■ **Assignment**
Go to the line below containing "## CoAu2In3 (space group P3m1)" and print exactly from there through the line containing "## LiC (space", both included. Print nothing else.

Saved entries:
## gaseous W(CO)4(SMe2)⁺, doublet, cation of: tetracarbonyl(dimethyl sulfide)tungsten
ωB97X-D3(BJ) results
charge on the W atom from Hirshfeld population analysis (HPA): 0.20 e
least positive Hirshfeld partial charge among the CO ligands: 0.06 e
most positive Hirshfeld charge on a single CO ligand: 0.10 e
Hirshfeld charge on the dimethyl sulfide ligand: 0.49 e
Hirshfeld spin on W: 0.62
lowest Hirshfeld ligand spin population ρs(CO): 0.01

## gaseous W(CO)4(PF3)⁻, doublet, anion of: tetracarbonyl(trifluorophosphine)tungsten
ωB97X-D3(BJ) results
charge on the W atom from Hirshfeld population analysis (HPA): -0.12 e
Hirshfeld fragment charge of each CO ligand: -0.17 e
net charge on the trifluorophosphine ligand from Hirshfeld population analysis: -0.20 e
Hirshfeld spin on W: 0.39
Hirshfeld-integrated spin density on each CO fragment: 0.16
Hirshfeld spin population on the trifluorophosphine ligand: -0.03

## gaseous WCl4Br⁻, triplet, anion of: bromotetrachlorotungsten
ωB97X-D3(BJ) results
charge on the W atom from Hirshfeld population analysis (HPA): 0.33 e
minimum Hirshfeld atomic charge q(Cl): -0.35 e
maximum Hirshfeld atomic charge q_max(Cl): -0.20 e
charge on the Br atom from Hirshfeld population analysis (HPA): -0.36 e
Hirshfeld spin on W: 1.57
lowest spin population on an individual chlorine atom from Hirshfeld analysis: 0.06

## gaseous WClBr2⁺, triplet, cation of: dibromochlorotungsten
ωB97X-D3(BJ) results
remark: a ground state's spin is unsure
charge on the W atom from Hirshfeld population analysis (HPA): 0.64 e
charge on the Cl atom from Hirshfeld population analysis (HPA): 0.10 e
minimum Hirshfeld atomic charge q(Br): 0.11 e
maximum Hirshfeld atomic charge q_max(Br): 0.15 e
Hirshfeld spin on W: 1.80
Hirshfeld spin on Cl: 0.01

## gaseous WOBr, name: bromooxotungsten
ωB97X-D3(BJ) results
charge on the W atom from Hirshfeld population analysis (HPA): 0.49 e
charge on the O atom from Hirshfeld population analysis (HPA): -0.32 e
charge on the Br atom from Hirshfeld population analysis (HPA): -0.17 e
Hirshfeld spin on W: 2.94
Hirshfeld spin on O: -0.01
Hirshfeld spin on Br: 0.08

## gaseous WCl5(C2H4)⁺, singlet, cation of: pentachloro(ethylene)tungsten
ωB97X-D3(BJ) results
charge on the W atom from Hirshfeld population analysis (HPA): 0.63 e
minimum Hirshfeld atomic charge q(Cl): 0.02 e
maximum Hirshfeld atomic charge q_max(Cl): 0.10 e
Hirshfeld partial charge on the coordinated ethylene: 0.20 e

## gaseous WBr6⁺, doublet, rearranged, cation of: tungsten hexabromide
ωB97X-D3(BJ) results
charge on the W atom from Hirshfeld population analysis (HPA): 0.40 e
minimum Hirshfeld atomic charge q(Br): 0.05 e
maximum Hirshfeld atomic charge q_max(Br): 0.19 e
Hirshfeld spin on W: 0.74
lowest spin population on an individual bromine atom from Hirshfeld analysis: 0.00
highest Hirshfeld spin population among the bromine atoms: 0.10

## gaseous W(CO)(NH3)⁺, sextet, cation of: ammine(carbonyl)tungsten
ωB97X-D3(BJ) results
charge on the W atom from Hirshfeld population analysis (HPA): 0.46 e
Hirshfeld charge of the carbonyl ligand: 0.14 e
q_Hirshfeld(NH3): 0.39 e
Hirshfeld spin on W: 4.51
unpaired spin population on the carbon monoxide ligand from Hirshfeld analysis: 0.39
NH3 Hirshfeld spin population: 0.10

## gaseous W(tBu)F5, name: (tert-butyl)pentafluorotungsten
ωB97X-D3(BJ) results
charge on the W atom from Hirshfeld population analysis (HPA): 0.91 e
sum of Hirshfeld atomic charges over the CMe₃ group: 0.00 e
minimum Hirshfeld atomic charge q(F): -0.19 e
maximum Hirshfeld atomic charge q_max(F): -0.17 e

## gaseous W(CO)4(PH3)⁻, doublet, anion of: tetracarbonyl(phosphine)tungsten
ωB97X-D3(BJ) results
charge on the W atom from Hirshfeld population analysis (HPA): -0.11 e
least positive Hirshfeld partial charge among the CO ligands: -0.27 e
most positive Hirshfeld charge on a single CO ligand: -0.21 e
Hirshfeld charge on PH3: 0.07 e
Hirshfeld spin on W: 0.38
lowest Hirshfeld ligand spin population ρs(CO): -0.07

## gaseous W(CO)4(CNMe), name: tetracarbonyl(methyl isocyanide)tungsten
ωB97X-D3(BJ) results
charge on the W atom from Hirshfeld population analysis (HPA): 0.12 e
least positive Hirshfeld partial charge among the CO ligands: -0.14 e
most positive Hirshfeld charge on a single CO ligand: -0.04 e
Hirshfeld charge on the methyl isocyanide ligand: 0.18 e

## gaseous WOF4, name: tetrafluorooxotungsten
ωB97X-D3(BJ) results
charge on the W atom from Hirshfeld population analysis (HPA): 1.01 e
charge on the O atom from Hirshfeld population analysis (HPA): -0.25 e
Hirshfeld (stockholder) charge of each F atom: -0.19 e

## gaseous W(CO)(N2)⁻, doublet, anion of: carbonyl(dinitrogen)tungsten
ωB97X-D3(BJ) results
charge on the W atom from Hirshfeld population analysis (HPA): -0.30 e
Hirshfeld charge of the carbonyl ligand: -0.45 e
Hirshfeld charge on the dinitrogen ligand: -0.25 e
Hirshfeld spin on W: 0.66
unpaired spin population on the carbon monoxide ligand from Hirshfeld analysis: -0.03
Hirshfeld spin population on the dinitrogen ligand: 0.36

## gaseous W(CO)2(N2)⁻, doublet, anion of: dicarbonyl(dinitrogen)tungsten
ωB97X-D3(BJ) results
charge on the W atom from Hirshfeld population analysis (HPA): -0.16 e
Hirshfeld fragment charge of each CO ligand: -0.33 e
Hirshfeld charge on the dinitrogen ligand: -0.19 e
Hirshfeld spin on W: 0.96
Hirshfeld-integrated spin density on each CO fragment: 0.01
Hirshfeld spin population on the dinitrogen ligand: 0.01

## gaseous W(SiMe3)F5⁺, doublet, rearranged, cation of: pentafluoro(trimethylsilyl)tungsten
ωB97X-D3(BJ) results
charge on the W atom from Hirshfeld population analysis (HPA): 1.06 e
minimum Hirshfeld atomic charge q(F): -0.12 e
maximum Hirshfeld atomic charge q_max(F): -0.10 e
Hirshfeld spin on W: 0.78
lowest spin population on an individual fluorine atom from Hirshfeld analysis: 0.01
highest Hirshfeld spin population among the fluorine atoms: 0.07

## gaseous W(O)Me⁻, triplet, anion of: methyloxotungsten
ωB97X-D3(BJ) results
charge on the W atom from Hirshfeld population analysis (HPA): -0.19 e
charge on the O atom from Hirshfeld population analysis (HPA): -0.46 e
methyl ligand charge (Hirshfeld): -0.35 e
Hirshfeld spin on W: 1.99
Hirshfeld spin on O: -0.03
Hirshfeld spin population of the methyl group: 0.04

Calculated properties

## TiPtNi₂Si₄ (space group Pm, No. 6), +1.5% uniaxial strain along [001]
PET-OMat-S (machine-learned potential) results
remark: doubtful: it relaxed to a cell whose proportions differ from the given one's by over 8%
E(ε) − E(0): 0.974 meV/atom
stress along the uniaxial loading direction (positive for tension): 1.595 GPa

## disilicon dinitride oxide (space group Cmc2₁, No. 36), -2.4% uniaxial strain along [100]
PET-MAD-S 1.6+D3(BJ) (machine-learned potential) results
E(ε) − E(0): 5.674 meV/atom
stress along the uniaxial loading direction (positive for tension): -6.437 GPa

## KLaHf₂O₆ (space group Fm3̄m, No. 225), on the lattice of KLaTi2O6
HSEsol results
calculated E_gap: 4.86 eV

## NaBiRu₂O₆ (space group R3, No. 146)
RPBE results
total magnetic moment per atom: 0.39 μ_B/atom

## HfV₄C₃ (space group P6₃/mmc, No. 194)
PET-MAD-S 1.6 (machine-learned potential) results
polycrystalline shear modulus in the Voigt-Reuss-Hill approximation: 31.94 GPa
isotropic Young's modulus in the Voigt–Reuss–Hill (VRH) scheme: 90.72 GPa
elastic stiffness constant C11: 277.1 GPa
elastic stiffness constant C12: 203.9 GPa
elastic stiffness constant C13: 95.70 GPa
elastic stiffness constant C33: 357.9 GPa

## SiGe (space group P-3m1), +4.5% biaxial strain in the (0001) plane
PBE results
lattice strain perpendicular to the (0001) planes: -1.100 %

## CoAu2In3 (space group P3m1)
PBE results
remark: doubtful: it includes the strain energy of another functional's geometry
ΔH_f: 0.17 eV per atom

## Na₃H₆TaO₇ (space group R3, No. 146), +1.6% biaxial strain in the (0001) plane
PBEsol results
calculated E_gap: 4.07 eV

## LiC (space group Immm, No. 71), -1.5% biaxial strain in the (100) plane
GW (G0W0 from PBEsol) results
calculated direct gap E_g,dir: 5.555 eV

## MnZnPBr (space group R3m, No. 160)
LDA results
volume per atom: 17.9 A^3/atom

## rhombohedral barium titanium oxide (space group R3m, No. 160), +3% uniaxial strain along [0001]
PBEsol results
lattice parameter a: 5.633 angstrom
c lattice constant: 7.149 angstrom
calculated density: 5.914 g/cm3
mean distance to the closest neighbouring atom: 2.057 angstrom
shortest Ba nearest-neighbour distance: 2.790 angstrom
largest Ba–ligand distance in the first coordination shell: 2.983 angstrom
experiment: unstrained BaTiO3 (P4mm): density 5800 kg/m³ (literature input to plate model); unstrained BaTiO3 (R3m): a = 5.656, c = 6.953 Å (diffraction)

## BiSbTe₃ (space group R3m, No. 160), -0.75% uniaxial strain along [11-20]
PBE+D3(BJ) results
E(ε) − E(0): 0.280 meV/atom
stress along the uniaxial loading direction (positive for tension): -0.370 GPa

## InGaN₂ (space group R3̄m, No. 166)
rev-vdW-DF2 results
remark: doubtful: the gap is so narrow that the bands may be crossed or inverted
calculated E_gap: 0.05 eV
experiment: In0.5Ga0.5N (alloy, wurtzite, P63mc): band gap 1.75 eV (film, 295 K, optical absorption)

## Al₂PAs (space group R3m, No. 160)
GFN1-xTB (tight binding) results
polycrystalline shear modulus in the Voigt-Reuss-Hill approximation: 33.57 GPa
isotropic Young's modulus in the Voigt–Reuss–Hill (VRH) scheme: 86.61 GPa
elastic stiffness constant C11: 122.1 GPa
elastic stiffness constant C12: 47.34 GPa
elastic stiffness constant C13: 38.04 GPa
elastic stiffness constant C33: 127.5 GPa

## Ni3Sn2Sb2 (space group Cm), +2% biaxial strain in the (001) plane
LDA results
largest Sn–ligand distance in the first coordination shell: 2.972 angstrom
lattice strain perpendicular to the (001) planes: -1.864 %

## GePbCSn (space group Pmm2, No. 25)
PBEsol results
remark: doubtful: it relaxed to a cell whose proportions differ from the given one's by over 8%
ΔH_f: 0.81 eV per atom

## Zn₃SeTe₂ (space group I4̄m2, No. 119), +2.4% uniaxial strain along [001], other dimensions held
PBE0@PBE results
calculated direct gap E_g,dir: 2.548 eV

## Zn₂SSe (space group P3m1, No. 156), +3% biaxial strain in the (0001) plane, other dimensions held
PBE results
lowest q = 0 optical phonon frequency ν_opt (minus sign if imaginary): 60.20 cm-1

## Ta₂NbSi₆ (space group C222, No. 21), +2.4% biaxial strain in the (001) plane, other dimensions held
PBE results
DOS within ~0.2 eV of E_F: 0.363 states/eV per atom
E(ε) − E(0): 21.04 meV/atom
direction-averaged in-plane stress σ_ip (positive for tension): 9.113 GPa

## Ga₂BC₂ (space group I4/mmm, No. 139)
PBE results
DOS within ~0.2 eV of E_F: 0.149 states/eV per atom

## ScTaNb₂Mn₂ (space group Imm2, No. 44), at 15 GPa
PBEsol results
lattice parameter a: 4.988 angstrom
cell parameter along the b axis: 5.259 angstrom
c lattice constant: 6.760 angstrom
calculated density: 9.768 g/cm3
mean distance to the closest neighbouring atom: 2.569 angstrom
shortest Ta nearest-neighbour distance: 2.741 angstrom

## LaYBr3Cl3 (space group P-6)
r2SCAN results
calculated E_gap: 3.90 eV

## ZnMn₂Se₄ (space group Fd3̄m, No. 227)
revPBE results
total magnetic moment per atom: 1.13 μ_B/atom

## Ti2Ga (space group P63/mmc), at 7.5 GPa
LDA results
DOS within ~0.2 eV of E_F: 1.054 states/eV per atom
harmonic transition-state theory on rev-vdW-DF2 predicts that the surface reaction N2(ads) → 2 N(ads) on Si-terminated IrSi(011) (lattice constants b < a < c) (remark: this method missed its lab check on barriers; a much lower path may exist) has a decadic logarithm of the forward rate coefficient in s⁻¹ at 200 °C of -22.0, a decadic logarithm of the forward rate coefficient in s⁻¹ at 300 °C of -16.5, a decadic logarithm of the forward rate coefficient in s⁻¹ at 400 °C of -12.7, a log10 of the reverse rate coefficient in s⁻¹ per surface site at 300 °C, for unit coverages of the reacting species of 0.7 and a log10 of the reaction probability per gas-surface collision at 300 °C of -28.8.

rev-vdW-DF2 gives cyclo[CH2CHCHCHCHCH] adsorbed on Mo/Si-terminated tetragonal MoSi2(110) a closest C(ads)–Mo(surf) contact of 2.32 Å, a closest C(ads)–Si(surf) contact of 1.98 Å and a longest C–C bond in the adsorbed species of 1.52 Å.

r2SCAN+rVV10//rev-vdW-DF2 predicts that RhCl(CO)2* dissociation into RhCl(CO)* and CO* on Rh(211) (remark: this method puts whole depositions too far uphill; the slab's lower magnetic state isn't used) has a ΔE_rxn (species adsorbed separately) of -0.55 eV.

r2SCAN+rVV10 gives free-standing α-Al2O3 in the corundum structure (R-3c, (10-10) slab, thickness = 12 cation layers) (indexed on a 4.8 × 4.8 × 13.0 Å cell, at +2% biaxial strain, bare) (remark: this method missed its lab check) a relative change in interlayer spacing from the bulk value for cation layers 1 and 2 (layer 1 at the surface, mean of the two faces) of -31.8 %, a relative change in interlayer spacing from the bulk value for cation layers 2 and 3 (layer 1 at the surface, mean of the two faces) of 16.4 %, a relative change in interlayer spacing from the bulk value for cation layers 3 and 4 (layer 1 at the surface, mean of the two faces) of -5.8 %, a relative change in interlayer spacing from the bulk value for cation layers 4 and 5 (layer 1 at the surface, mean of the two faces) of 2.4 %, a relative change in interlayer spacing from the bulk value for cation layers 5 and 6 (layer 1 at the surface, mean of the two faces) of -1.4 % and a relative change in interlayer spacing from the bulk value for cation layers 6 and 7 (layer 1 at the surface, mean of the two faces) of 1.0 %.

PBEsol predicts that the Ta_Pt defect in Pt (space group Fm-3m) (remark: this method missed its lab check) has an elastic dipole P, with Pij = P δij (positive for expansion of the host) of 2.9 eV.

r²SCAN predicts that a Ga atom (with a share of the trapped electrons; neighbours O at 1.88, 1.96 and 1.99 Å; nearest metal Ga at 2.41 Å; 1.9 Å from the defect) at an O vacancy holding one H (charge -1; as H on metal; the missing O was bonded to 3 Ga; nearest metals Ga at 1.7 Å, Ga at 1.9 Å, Ga at 2.3 Å, Ga at 3.4 Å and Ga at 3.6 Å) in amorphous Ga2O3 (remark: a learned potential made the glass; metals trap two of the electrons, and in HSE06 such forms are almost never as stable as charge +1) has a Δns in the atomic sphere relative to the same atom without the defect of 0.20.

HSE06 gives monoclinic (P21/c) Hf0.5Zr0.5O2 with Sn on 12.5% of the cation sites (stress-free, one quasi-random Hf14Zr14Sn4O64 cell) a mean static relative permittivity at constant strain of 18.5, a lowest principal low-frequency permittivity at constant strain, electronic plus ionic of 15.1, an intermediate principal static dielectric constant at constant strain of 18.8 and an ε_max^S (static, largest principal value) of 21.5.

r²SCAN gives the Au_Hf defect in baddeleyite-type HfO2 (charge -3) (remark: such values missed their lab check) an initial-state O 1s BE shift vs. pristine bulk (one atom, 2.0 Å from defect center) of -0.30 eV, an initial-state O 1s BE shift vs. pristine bulk (one atom, 2.2 Å from defect center) of -0.39 eV, an initial-state O 1s BE shift vs. pristine bulk (one atom, 2.4 Å from defect center) of -1.12 eV, an initial-state O 1s BE shift vs. pristine bulk (one atom, 2.5 Å from defect center) of -1.20 eV, a mean initial-state O 1s binding energy shift of 2 atoms at 2.8 Å from the defect centre, relative to the pristine crystal of -1.19 eV and an initial-state O 1s BE shift vs. pristine bulk (one atom, 2.9 Å from defect center) of -1.32 eV.

r2SCAN with HSE06 band edges gives Er on C's site in 3C-SiC (with chemical potentials relative to the elements of 0 eV for Er and 0 eV for C) (remark: not converged with the cell's size; the guest's 4f shell is frozen; not checked against measurements) a formation energy E_f of the defect with charge +2 for a Fermi level at the top of the valence band of 6.56 eV, a formation energy E_f of the defect with charge -1 for a Fermi level at the top of the valence band of 13.20 eV and an E_form (EF at midgap) of 8.79 eV.

r2SCAN+rVV10 gives wurtzite GaN with Zn on 33.3% of the cation sites and Ta on 16.7% of the cation sites (stress-free, one quasi-random Ga24Zn16Ta8N48 cell) (remark: this method missed its lab check) a high-frequency dielectric constant perpendicular to the c axis of 6.27 and an electronic dielectric constant along [0001] of 6.61.

transition-state theory on HSE06-D3(BJ)//r2SCAN+rVV10 predicts that the reaction O-H* + SiHCl3 → O-SiHCl2* + HCl on dried amorphous SiO2, with strained, exposed Si and 1.4 free OH per nm² (1.45 nm² cell, gas at 10 Pa) (remark: r2SCAN+rVV10 missed its lab check on sticking probabilities; a higher saddle may lie on the way; one patch of a glass that a learned potential made; the slab has a lower form; with estimated vibrations) has a log10(k/s⁻¹) from the adsorbed state at 250 °C of 2.5.

scalar-relativistic MP2 predicts that the isolated neutral Ti–Co diatomic system (lowest electronic state found, head-on collision, by centre-of-mass energy) (remark: not checked against measurements; less sure, as one determinant describes the pair poorly; far from CCSD(T), as second order isn't enough) has a minimum internuclear distance at a collision energy of 1 eV of 1.289 Å, a minimum internuclear distance at a collision energy of 3 eV of 1.263 Å and a minimum internuclear distance at a collision energy of 10 eV of 1.192 Å.

HSE06 predicts that an O vacancy with added 2 H near the interface of amorphous Al2O3 on β-Ga2O3(-201) (1.1 Å into the β-Ga2O3 from interface 1) (remark: one site in one model; the passivant doesn't stay bonded at the defect; this method missed its lab check) has an isotropic 69Ga hyperfine parameter at the most spin-polarized atom in charge state +3 of 2847.3 MHz.

r²SCAN predicts that an isolated 3.94 nm thick (100) slab of Mo (space group Im-3m) (25 atomic layers) has a density of states at the Fermi level of 0.588 states/(eV atom).

PBEsol (partly with r2SCAN force constants) + T-matrix and Boltzmann transport gives Y on Sn's site in rutile SnO2 (space group P42/mnm) (charge -1, no free-carrier scattering, 1e20 defects/cm³, averaged over directions) (remark: the same calculation in r2SCAN missed its lab check on dopants that give free carriers) a lattice thermal conductivity at 300 K with defect scattering from the mass difference only of 37.3 W/mK.

r2SCAN on HSE06 geometries gives interstitial C next to interstitial C in diamond cubic Si (space group Fd-3m) (charge -1, spin 1/2, about Cs symmetry, nucleus: Si with 1 C at 1.79 Å and 3 Si at 2.33 to 2.38 Å, 1.79 Å from the atom with the most spin) (remark: the isotropic part lacks core polarization) an isotropic hyperfine constant a(²⁹Si) of 29.9 MHz and an A_dip(²⁹Si) (A∥ = A_iso + 2A_dip) of 0.96 MHz.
Calculations on MoCl5 adsorbed on a full inhibitor layer of diethyl sulfide (bound by Et2S → C2H5S* + C2H5*; 2.6 per nm²) on bare (110) face of molybdenum (1.54 nm² cell) with transition-state theory on optB88-vdW//r²SCAN+rVV10 (remark: not checked against measurements; the inhibitors move aside, over an unknown barrier; with estimated vibrations) yield an activation energy of non-dissociative desorption at 400 °C (Arrhenius) of 4.18 eV, a log10 k_des (k_des in s⁻¹) for desorption of the intact molecule at 250 °C of -22.3, a log10 k_des (k_des in s⁻¹) for desorption of the intact molecule at 400 °C of -13.3 and a log10 k_des (k_des in s⁻¹) for desorption of the intact molecule at 550 °C of -7.6. With transition-state theory on HSE06-D3(BJ)//r²SCAN+rVV10, we obtain for MoCl5 adsorbed on a full inhibitor layer of bis(dimethylamino)dimethylsilane (bound by SiMe2(NMe2)2 + H* → SiC4H12N* + C2H7N; 1.8 per nm²) on amorphous Al2O3 film surface with an areal OH density of 7.2/nm² (1.11 nm² cell) (remark: not checked against measurements; it binds more strongly between the inhibitors; one patch of a glass that a learned potential made; the slab has a lower form; with estimated vibrations) an activation energy of non-dissociative desorption at 400 °C (Arrhenius) of 0.51 eV, a log10 k_des (k_des in s⁻¹) for desorption of the intact molecule at 250 °C of 11.6 and a log10 k_des (k_des in s⁻¹) for desorption of the intact molecule at 400 °C of 12.7. With transition-state theory on rev-vdW-DF2//r²SCAN+rVV10, we obtain for bis(cyclopentadienyl)dihydridomolybdenum adsorbed on a full inhibitor layer of acetylacetone (enol) (bound by Hacac → C5H7O2* + ½ H2; 2.7 per nm²), less one molecule per cell, on bare (110) face of tungsten (1.48 nm² cell) (remark: not checked against measurements; with estimated vibrations) an activation energy of non-dissociative desorption at 250 °C (Arrhenius) of 2.21 eV, a log10 k_des (k_des in s⁻¹) for desorption of the intact molecule at 150 °C of -8.5, a log10 k_des (k_des in s⁻¹) for desorption of the intact molecule at 250 °C of -3.4 and a log10 k_des (k_des in s⁻¹) for desorption of the intact molecule at 350 °C of 0.0. Calculations on bis(ethylcyclopentadienyl)ruthenium adsorbed on amorphous HfO2 film surface with an areal OH density of 6.7/nm² (1.19 nm² cell) with transition-state theory on optB88-vdW//r²SCAN+rVV10 (remark: not checked against measurements; crowded by its periodic images; one patch of a glass that a learned potential made) yield an activation energy of non-dissociative desorption at 250 °C (Arrhenius) of 1.43 eV, a log10 k_des (k_des in s⁻¹) for desorption of the intact molecule at 150 °C of 0.5, a log10 k_des (k_des in s⁻¹) for desorption of the intact molecule at 250 °C of 3.8, a log10 k_des (k_des in s⁻¹) for desorption of the intact molecule at 350 °C of 6.0 and a log10 k_des (k_des in s⁻¹) for desorption of the intact molecule at 450 °C of 7.6. Calculations on HfCl4 adsorbed on a full inhibitor layer of 2,2,6,6-tetramethyl-3,5-heptanedione (enol) (bound by Hthd + NH2* → C11H19O2* + NH3; 1.7 per nm²), less one molecule per cell, on a-Si3N4 with 4.3 NH2/nm² and 4.3 NH/nm² (1.16 nm² cell) with transition-state theory on r²SCAN+rVV10 (remark: not checked against measurements; one patch of a glass that a learned potential made; the reference layer relaxed to a lower form; the slab has a lower form; with estimated vibrations) yield an activation energy of non-dissociative desorption at 250 °C (Arrhenius) of 1.93 eV, a log10(A_des / s⁻¹) for molecular desorption at 250 °C of 18.0, a log10 k_des (k_des in s⁻¹) for desorption of the intact molecule at 150 °C of -5.0, a log10 k_des (k_des in s⁻¹) for desorption of the intact molecule at 250 °C of -0.6 and a log10 k_des (k_des in s⁻¹) for desorption of the intact molecule at 350 °C of 2.4. Calculations on dicarbonyl(cyclopentadienyl)cobalt adsorbed on amorphous SiO2 film surface with an areal OH density of 4.1/nm² (1.45 nm² cell) with transition-state theory on HSE06-D3(BJ)//r²SCAN+rVV10 (remark: not checked against measurements; one patch of a glass that a learned potential made; the slab has a lower form) yield an activation energy of non-dissociative desorption at 250 °C (Arrhenius) of 0.82 eV, a log10 k_des (k_des in s⁻¹) for desorption of the intact molecule at 150 °C of 7.6, a log10 k_des (k_des in s⁻¹) for desorption of the intact molecule at 250 °C of 9.5, a log10 k_des (k_des in s⁻¹) for desorption of the intact molecule at 350 °C of 10.8 and a log10 k_des (k_des in s⁻¹) for desorption of the intact molecule at 450 °C of 11.7. With transition-state theory on optB88-vdW//r²SCAN+rVV10, we obtain for dicarbonyl(cyclopentadienyl)(ethyl)ruthenium adsorbed on a full inhibitor layer of aniline (bound by aniline → C6H6N* + ½ H2; 1.9 per nm²) on bare (0001) face of ruthenium (1.57 nm² cell) (remark: not checked against measurements; with estimated vibrations) an activation energy of non-dissociative desorption at 250 °C (Arrhenius) of 1.47 eV, a log10 k_des (k_des in s⁻¹) for desorption of the intact molecule at 150 °C of 2.4, a log10 k_des (k_des in s⁻¹) for desorption of the intact molecule at 250 °C of 5.8 and a log10 k_des (k_des in s⁻¹) for desorption of the intact molecule at 350 °C of 8.0. With transition-state theory on r²SCAN+rVV10, we obtain for pentakis(dimethylamido)tantalum adsorbed on O-terminated TiN(111) with 1 ML O on the sites of the next N layer and H on 1/3 of the O atoms (0.93 nm² cell) (remark: not checked against measurements) an activation energy of non-dissociative desorption at 250 °C (Arrhenius) of 1.01 eV, a log10(A_des / s⁻¹) for molecular desorption at 250 °C of 19.1, a log10 k_des (k_des in s⁻¹) for desorption of the intact molecule at 150 °C of 7.1, a log10 k_des (k_des in s⁻¹) for desorption of the intact molecule at 250 °C of 9.4, a log10 k_des (k_des in s⁻¹) for desorption of the intact molecule at 350 °C of 10.9 and a log10 k_des (k_des in s⁻¹) for desorption of the intact molecule at 450 °C of 12.0.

■ **Exercise result**
## CoAu2In3 (space group P3m1)
PBE results
remark: doubtful: it includes the strain energy of another functional's geometry
ΔH_f: 0.17 eV per atom

## Na₃H₆TaO₇ (space group R3, No. 146), +1.6% biaxial strain in the (0001) plane
PBEsol results
calculated E_gap: 4.07 eV

## LiC (space group Immm, No. 71), -1.5% biaxial strain in the (100) plane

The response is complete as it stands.